I seize every opportunity I can to make memories with my grand children. I know that anything can send a child in a negative direction. Anything can come along and sap all of the hope, pride, confidence, and self-worth from a person in a New York minute. Every child is different; so, every child’s needs will be different. As cliche’ as it may sound, it takes a village to raise one child, to recognize what each child requires to grow in to full, self-actualized, human beings. Yet, what basically every child will need in life, are memories to turn to, to grab hold to, and hang on to.
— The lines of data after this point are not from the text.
Machine-learning estimates, not calculations

We ran ML-estimated r2SCAN+rVV10 on the trigonal Ag$_2$F(01$\bar{1}$1)/tetragonal TaMoN(001) interface and found that its ideal work of separation is 2.2 J/m^2.
When the orthorhombic NbB(010)/cubic Ta(111) interface is calculated with ML-estimated r2SCAN+rVV10, the ideal work of separation is 5 J/m^2.
When the cubic TaIr$_3$(110)/orthorhombic Y$_4$C$_5$(010) interface is calculated with ML-estimated r2SCAN+rVV10, the ideal work of separation is 4.3 J/m^2.
We ran ML-estimated r2SCAN+rVV10 on the hexagonal Pm(0001)/cubic SrMg(100) interface and found that its ideal work of separation is 1.5 J/m^2.
When the cubic Na$_2$O(110)/monoclinic Sr$_2$B$_2$O$_5$(001) interface is calculated with ML-estimated r2SCAN+rVV10, the ideal work of separation is 1.5 J/m^2.
We ran ML-estimated r2SCAN+rVV10 on Cmcm TiSi2(010) on Fm-3m Cu(111) and found that its ideal work of separation is 3.2 J/m^2.
When the cubic ThP(100)/rhombohedral PdCoO$_2$(01$\bar{1}$2) interface is calculated with ML-estimated r2SCAN+rVV10, the ideal work of separation is 2.4 J/m^2.
When the cubic SrMg(110)/cubic Ge(100) interface is calculated with ML-estimated r2SCAN+rVV10 (remark: this method failed a lab check: work of separation), the ideal work of separation is 2.1 J/m^2.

My daughter was reared without her father present in her life, and though she always says, even at 35 years of age, “I’m good”. I know the pain it caused, especially because she knew him, and though he wasn’t a part of our lives, he was present in our world. I know that as a young, single mom, I missed a few beats, danced a few side steps, and didn’t get it exactly right. It was late before I gained my mother wit, but it did come, and no one ever told me that grandmother wit would be twice the spice.
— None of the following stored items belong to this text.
Surrogate-model predictions

Q: What does estimated HSE06 give for a complex of a Br atom occupying an O site and a missing O atom in bixbyite Sc2O3 (remark: shallow levels aren't counted)?
A: The energy of the +3/+2 transition above the valence band top is 3.42 eV.

Task: estimate the ML-estimated HSE06 result for a nearest-neighbor pair of an extra, interstitial N atom and a V_F vacancy in fluorite CaF2 (remark: shallow levels aren't counted).
Answer: transition level for +4/+3 relative to the VBM 0.57 eV

Task: estimate the ML-HSE06 result for a nearest-neighbor pair of Ti at a Hf site and a Te_O substitution in monoclinic HfO2 (remark: shallow levels aren't counted).
Answer: location of ε(+6/+4) above the valence band edge 0.85 eV

Q: What does ML-HSE06 give for substitutional phosphorus on the nitrogen sublattice beside boron in place of one silicon atom in orthorhombic Si2N2O (remark: shallow levels aren't counted)?
A: The ε(+1/0) referenced to the valence band edge is 1.62 eV.

Q: What does ML-predicted HSE06 give for the 1NN complex of substitutional N on the O site with Ga at a site normally held by Hf in hafnon, HfSiO4 (remark: shallow levels aren't counted)?
A: The ε(+2/+1) above the valence band maximum is 1.59 eV.

Q: What does ML-HSE06 give for K replacing a Zr atom paired with a vacant Zr site in monoclinic ZrO2 (remark: shallow levels aren't counted)?
A: The -3/-5 ionization level above the VBM is 2.47 eV.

My daughter is a really cool person, except on those days I wonder who is possessing my child’s body. She is a good mom, an excellent educator, finishing up her Ph.D., making strides in her life, and growing daily. Yet, I still send her energy of self-love and wholeness everyday, hoping she remembers the good times over the bad.
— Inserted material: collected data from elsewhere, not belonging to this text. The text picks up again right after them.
These calculated values have been blurred a little, so none is exact.

Approximate HSE06 puts the metastable transition level above valence band (+1/0) for F on O's site next to a vacancy of O in Si2N2O (Cmc21) at about 4.6 eV.
Approximate r2SCAN puts the binding energy (positive if they attract) (Al_Sn(0) + Ga_Sn(-1) → Al_Sn–Ga_Sn(-1)) for the Al-Ga pair (Al_Sn–Ga_Sn) in rutile SnO₂ at about 0.44 eV.
Applied to the second variant of the Σ11(332) rhodium grain boundary with carbon in interstice 1, hydrogen in interstice 2, the host atom at the large-volume site replaced by sulfur and the one at the small-volume site by carbon, approximate r2SCAN (Ansatz, on a learned potential's structure, coarse mesh) gives the segregation energy per defect as -0.25 eV.
Method: approximate r2SCAN; property: migration barrier (in all three dimensions); structure: W migration by the interstitial mechanism in CaF2 (Fm-3m, fluorite-type, charge +2) (remark: 4 of the search's elastic bands or relaxations gave no result, which could hide a lower path; r2SCAN's barrier changed by -0.58 eV from the smaller supercell to the larger, so it may not be converged in the cell's size; The program warned of excitonic_instability at the lowest form or on the highest hop, so an electronic state may not be the lowest; At the highest saddle the closed shell isn't the lowest electronic state); value: 3.5 eV.
Checked the approximate r2SCAN migration barrier (in all three dimensions) for Fe migration by the vacancy mechanism in InP (F-43m, zinc-blende, on In's site, paired with a vacancy of In, charge -3, unpaired electrons: 5) and got 1.34 eV.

My grand children are growing up in two households. While their dad is very present in their lives, it can be stressful and confusing living between two households, with two different standards of living and ways of life, two different belief systems, lots of conflicts and disagreements. They are often expected to be normal, but there is nothing normal about their lives. They go to school, participate in every club and organization possible, take dance lessons, and athletic development classes in the evenings; they participate in church for spiritual communion with like-minded believers, for an expanded sense of belonging, grounding, and cultural affirmation. Yet, their lives are fragile. That’s where I come in. It’s a crazy world out there, and children must be protected from it at all costs, afforded the opportunity to be children. As an educator, I’ve seen too many children stripped of their childhood, tossed into an adult world, yet expected to walk both lines. If only I could take them all shopping for Christmas decorations, just to enjoy an hour and a half of childhood again, just to plant in their minds and hearts fond memories of a moment in time when someone cared, when they mattered to someone. There might come a day, when that moment, that memory will make all the difference in the world. My wish is that all children had great memories to stand on; my hope is that my girls will choose to remember.